Try to equalize the relative number of player options doesn't mean a uniform play style. Unless you're forming your rhetoric in Newspeak.

...the weight of history (that D&D has always supported diverse classes even when other games embraced uniformity)
I think that draws the wrong conclusion from the 'weight of history'. History shows us that whichever --fundamentally different-- game gets sold as "D&D" will do well (for a while).
 


Like Hong says, multiclassing is nothing new and has been in the game in some form since 1974. If anything 4e is stricter on the class divide than 1e-2e and much stricter than 3e, a good thing imo. I can see why Mouse says it feels like BD&D.
 

Lizard said:
It's not my opinion, it's what the design intent is based around. I'm not just discussing ritual casting -- I've got no problem with people burning 2-3 feats to do what a wizard can do out of the box -- but the entire 'new paradigm'. The game design is ruthlessly egalitarian, and presumes that uniformity in play style is desired by the player base. I disagree, and the weight of history (that D&D has always supported diverse classes even when other games embraced uniformity) is on my side, Hong's attempts to remember his High School latin notwithstanding.
.

Actually, I don't think this was EVER true even back during OD&D/1E. Look at Gary's own gaming group when they played at mid to high levels. Everyone was a spellcaster and the fighters were all henchmen.

I honestly don't think D&D even in its infancy was designed for fighters to actually be run by people past level 11.
 

Mallus said:
"Ruthlessly"... come on. That's like 'brutally fair' or 'mercilessly generous' . It's a good phrase only if you mean it is as self-parody.

Well, _The Fountainhead_ is kinda parodic.
 


AllisterH said:
I honestly don't think D&D even in its infancy was designed for fighters to actually be run by people past level 11.
1974 OD&D didn't have spells beyond 6th level, which are available at level 11. You're right that the wizard/fighter balance kind of sort of works if you stop at name level. It breaks if you go beyond that because now the wizard is having fun for too long. Prior to 4e of course D&D worked on the principle of 'limited fun' AKA everyone is bored for most of the time, which ties into Lizard's comment about narcissists with ADD. In Lizard speak I think this means people who don't like being bored.

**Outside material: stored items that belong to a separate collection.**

Si 2.281 6.104 14.292
Si 2.332 17.404 14.292
Si 3.161 3.495 14.354
Si 3.213 14.794 14.354
O -4.798 5.983 14.588
O -4.746 17.282 14.588
O -0.264 2.675 14.845
O 0.322 8.703 14.804
O -0.212 13.974 14.845
O 0.373 20.002 14.804
O 2.89 4.869 15.146
O -2.074 9.592 15.1
O 9.187 9.592 15.1
O 2.942 16.168 15.146
O 2.549 7.418 15.164
Si 1.894 8.903 15.152
O 2.6 18.717 15.164
Si 1.945 20.203 15.152
O -6.454 11.971 15.371
O 4.807 11.971 15.371
O -8.365 13.634 15.441
O 2.896 13.634 15.441
O -2.578 4.976 15.451
O -2.527 16.275 15.451
O -10.83 11.593 15.959
O 0.43 11.593 15.959
Si -0.237 1.761 16.174
Si -0.186 13.06 16.174
Si -7.122 13.119 16.333
Si 4.138 13.119 16.333
O -1.775 7.345 16.417
O -1.724 18.644 16.417
O -6.185 14.45 16.498
O 5.075 14.45 16.498
Si -2.067 8.934 16.595
O -1.737 12.862 16.575
O 9.523 12.862 16.575
Si -2.016 20.233 16.595
Si -1.879 5.762 16.693
O 1.817 9.511 16.671
Si -1.828 17.061 16.693
O 1.868 20.81 16.671
O -0.485 5.011 17.032
O -0.434 16.31 17.032
Si 0.583 10.452 17.123
Si 0.635 21.751 17.123
O 0.545 2.627 17.29
O 0.596 13.926 17.29
O -3.75 14.377 17.267
O 7.511 14.377 17.267
O -3.489 9.144 17.396
O 7.771 9.144 17.396
O -0.825 9.654 17.367
O -0.774 20.953 17.367
Si -5.206 14.887 17.705
Si 6.055 14.887 17.705
O -7.543 12.686 17.842
O 3.718 12.686 17.842
Si -2.559 13.469 17.82
Si 8.702 13.469 17.82
Si -0.222 3.805 18.094
O -2.665 5.564 18.073
Si -0.171 15.104 18.094
O -5.148 16.459 18.111
O 6.113 16.459 18.111
O -2.613 16.863 18.073
O -10.347 11.278 18.479
O 0.914 11.278 18.479
O -1.576 3.094 18.665
O -3.198 12.258 18.659
O 8.063 12.258 18.659
O -1.525 14.393 18.665
Si -4.203 8.905 18.86
Si 7.058 8.905 18.86
Si -3.957 5.804 18.97
O -5.677 14.06 19.007
O 5.584 14.06 19.007
Si -3.906 17.103 18.97
O -5.815 9.051 19.152
O 5.445 9.051 19.152
O 0.655 4.308 19.324
O -3.975 7.373 19.261
O 7.286 7.373 19.261
Si -6.975 13.153 19.306
Si 4.286 13.153 19.306
O 0.706 15.607 19.324
O 1.257 6.878 19.664
O 1.308 18.177 19.664
O -3.484 9.932 19.88
O 7.777 9.932 19.88
Si 0.33 10.92 19.941
Si -2.793 11.383 19.948
Si 8.468 11.383 19.948
Si 0.382 22.219 19.941
O -1.216 11.251 20.018
O 10.044 11.251 20.018
O 0.533 9.342 20.058
O -6.507 11.851 20.112
O 4.754 11.851 20.112
O 0.584 20.641 20.058
O -3.822 5.061 20.39
Si 1.151 5.417 20.351
O -8.192 8.7 20.377
O 3.068 8.7 20.377
O -7.933 13.962 20.35
O 3.328 13.962 20.35
O -3.771 16.36 20.39
Si 1.202 16.716 20.351
Si 1.535 8.209 20.546
Si 1.586 19.508 20.546
Si -6.588 8.777 20.573
Si 4.673 8.777 20.573
O 2.623 5.092 20.893
O 2.674 16.391 20.893
O -10.223 11.742 21.119
O 1.037 11.742 21.119
O -6.143 15.645 21.193
O 5.118 15.645 21.193
O -6.078 7.434 21.323
O 5.182 7.434 21.323
O -3.23 12.188 21.251
O 8.031 12.188 21.251
Si 3.553 3.897 21.399
Si 3.604 15.196 21.399
O 0.181 5.502 21.649
O 0.232 16.801 21.649
O -6.219 9.913 21.671
O 5.042 9.913 21.671
Si -6.532 11.484 21.69
Si 4.729 11.484 21.69
Si -4.642 15.916 21.67
Si 6.619 15.916 21.67
O 1.065 7.919 22.071
O 1.116 19.218 22.071
O -3.992 14.563 22.239
O 7.269 14.563 22.239
O -7.953 11.751 22.345
O 3.307 11.751 22.345
Si -3.977 12.97 22.408
Si 7.284 12.97 22.408
Si -9.525 11.961 22.54
Si 1.735 11.961 22.54
O -5.467 12.365 22.523
O 5.794 12.365 22.523
O -4.775 5.77 22.807
Si 0.45 6.605 22.811
O -4.724 17.069 22.807
Si 0.501 17.904 22.811
Si -5.805 7.022 22.867
Si 5.456 7.022 22.867
O 3.348 3.662 22.994
O 3.4 14.961 22.994
O 1.375 2.132 23.141
O 1.426 13.431 23.141
O 4.081 6.693 23.631
O 4.132 17.992 23.631
O -0.908 6.753 23.665
O -5.095 8.218 23.724
O 6.166 8.218 23.724
O -10.021 10.88 23.651
O 1.239 10.88 23.651
O -0.856 18.052 23.665
O 1.612 6.211 23.843
O -3.129 12.711 23.765
O 8.132 12.711 23.765
O 1.663 17.51 23.843
Si 2.499 2.845 24.11
Si 2.55 14.144 24.11
Si 2.82 6.952 24.645
Si 2.871 18.252 24.645
O -7.905 13.039 24.943
O 3.356 13.039 24.943
O 2.653 8.476 25.151
Si -5.394 8.677 25.225
Si 5.867 8.677 25.225
Si -10.114 11.064 25.235
Si 1.147 11.064 25.235
O 2.704 19.775 25.151
Si -1.114 6.429 25.254
Si -3.305 13.223 25.258
Si 7.956 13.223 25.258
Si -1.063 17.729 25.254
O 1.869 3.572 25.477
O -0.624 4.785 25.512
O 1.92 14.871 25.477
O -0.573 16.084 25.512
O -6.062 10.099 25.617
O 5.199 10.099 25.617
O -3.796 14.719 25.619
O 7.465 14.719 25.619
O 0.584 1.229 25.756
O -2.659 5.887 25.805
O 0.636 12.528 25.756
O -2.608 17.186 25.805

The OD&D splats broke D&D by introducing spells above 6th level, encouraging play to go on into the teens. 1e cemented this and the game's been broken ever since. 3e obviously wasn't playtested much at high level. It has a great tactical combat system, most of which was retained by 4e, but a sucky magic system which they pretty much just copy and pasted from 1e.
 

Cheesepie said:
What's wrong with this? Not only does this fighter miss out on feats that help him in combat, but I personally think you could make a pretty cool character concept out of a fighter who dabbles in magic. ;)
Vlad Taltos......

Grey Mouser.......

Yes, all HORRIBLE concepts. ;)
 

Lizard said:
I didn't hear that, and I agree -- it is disappointing, and kills a lot of otherwise interesting concepts. Houserule, anyone can take it if they're trained in Arcana or Religion.
Wait, does it count as houseruling if you are ruling back to RAW?